A Few Red Drops Read online




  Contents

  * * *

  Title Page

  Contents

  Copyright

  Dedication

  Epigraph

  Chicago Neighborhoods ca. 1919

  Prologue

  CATALYST

  The Beach

  A Time to Reap

  FIRST WHISPERS

  Freedom Fight

  Self-Reliance

  White Negroes

  Waste Matters

  Parallel Universes

  A Stone’s Throw

  UP FROM THE SOUTH

  A Higher Call

  The Northern Fever

  A Real Place for Negroes

  A Job, Any Job

  Full to Bursting

  Respectability and Respect

  REAPING THE WHIRLWIND

  Tensions Rising

  Last Straws

  Race Riot

  Ratcheting Up

  Point-Counterpoint

  Moment of Truth

  Epilogue

  Notes

  Bibliography

  Picture Credits

  Acknowledgments

  Index

  About the Author

  Connect with HMH on Social Media

  Title page: Chicago Skyline, night view, ca. 1920s.

  Clarion Books

  3 Park Avenue

  New York, New York 10016

  Copyright © 2018 by Claire Hartfield

  All rights reserved. For information about permission to reproduce selections from this book, write to [email protected] or to Permissions, Houghton Mifflin Harcourt Publishing Company, 3 Park Avenue, 19th Floor, New York, New York 10016.

  Clarion Books is an imprint of Houghton Mifflin Harcourt Publishing Company.

  Cover photograph: Chicago Skyline, by Kaufmann & Fabry Co., retrieved from the Library of Congress

  Cover design by Lisa Vega

  www.hmhco.com

  Library of Congress Cataloging-in-Publication Data is available.

  ISBN 978-0-544-78513-7

  eISBN 978-1-328-69904-6

  v1.1217

  To Emily, Caroline, Corinne—and the generations of young people who will shape the future.

  Sometimes I growl, shake myself and spatter a few red drops for history to remember. Then—I forget.

  —Carl Sandburg

  “I Am the People, the Mob”

  Prologue

  ON A LAZY SUMMER SUNDAY in 1919, fourteen-year-old John Harris and his friends set out for a fun-filled, beat-the-heat afternoon at the beach. On that fateful July day, the boys’ water play went dreadfully wrong, sparking a blood-soaked race riot that would shake the city of Chicago and send shock waves across the nation.
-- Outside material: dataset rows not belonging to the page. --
Simulation summary

compound  symmetry  functional  bulk modulus [GPa]
trigonal Al2Co8MoTi  P3m1  SevenNet-l3i5 (machine-learned potential)  189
First-principles data

Compound  Symmetry  Functional  Density of states within about 0.4 eV of the Fermi level [states/eV per atom]
Pt2CuAl  P4/mmm  HISS  0.166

Computed values

According to MACE-MPA-0 (machine-learned potential), NbAuIn2 in P4/mmm has a volume of 19.6 Å³ per atom.
At the rMS-RPBEl level, Si2GeAl in Cm shows a volume of 16.9 Å³ per atom.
{"formula": "PbBiF5", "sg": "C2/c", "xc": "PBEsol", "CBM effective mass [mₑ]": 0.55}
{"formula": "RbNa2AgO2", "sg": "Pnnm, no. 58", "xc": "HSE06", "calculated direct gap E_g,dir [eV]": 3.178}
{"formula": "TiCuPtAl", "sg": "F-43m, no. 216", "xc": "r2SCAN", "atomic volume [Å³ per atom]": 14}
{"formula": "ordered SrS0.25Se0.75", "sg": "Pmmm, no. 47", "case": "on the lattice of Ba4SSe3", "xc": "DD-r2SCANH", "calculated bandgap [eV]": 4.1}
At the r²SCAN level, the (10-10) rhombohedral InTeS₂ surface in R-3m, No. 166 (film thickness 6.5 Å) (remark: doubtful) shows a mean density of states in a window of roughly ±0.2 eV centred on E_F of 0.276 states/eV per atom.

According to GGA-PBEsol, the (110) surface of Co4ZnGa3 in P4/mmm (8.0 Å film) has a mean density of states in a window of roughly ±0.2 eV centred on E_F of 1.012 states/eV per atom, a spin polarization ratio near the Fermi energy of -45.43 % and a largest local magnetic moment (spin contribution) of 0.717 μ_B.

Within PBE0-D3(BJ)//ωB97X-D3(BJ), the gas-phase reaction e + HfF4(PH3) → HfF3(PH3) + F⁺ + 2e (remark: not checked against measurements) is found to have a thermodynamic threshold energy at 0 K of 24.20 eV.

The point defect Mn(Hf) in monoclinic HfO2 (most stable configuration of each charge state) was studied in r2SCAN (remark: not checked against measurements), where its relaxation volume in charge state 0 equals -5.0 Å³.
First-principles data

Q: What does DFT (r2SCAN) give for Pd5InP (space group P4/mmm, #123)?
A: The net magnetic moment μ is 0.00 Bohr magnetons per atom.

  The rage didn’t appear out of nowhere that day on the beach. It had been a long time coming, born in the city’s beginnings, written in the countless daily interactions of ordinary citizens and city leaders. Black migrants up from the South clashed with white immigrants from Europe; laborers and union leaders struggled to hold their own against mighty industrialists; police officers and gang members strove to control the streets; Democratic aldermen and a Republican mayor faced off over patronage and power. This is the story of their conflicting interests built over time, layer upon layer, ultimately exploding in bloodshed on the city’s streets. It is also America’s story.

  PART ONE

  CATALYST

  Aerial view of a Chicago beach.

  And so I say

  On a summer’s day,

  What’s so fine as being a boy? Ha, Ha!

  —Paul Laurence Dunbar,

  “A Boy’s Summer Song”

  ONE

  The Beach

  THE DATE WAS JULY 27, 1919, a day that would forever change the life of John Turner Harris and cause the whole city of Chicago to rethink where it had been and where it was headed.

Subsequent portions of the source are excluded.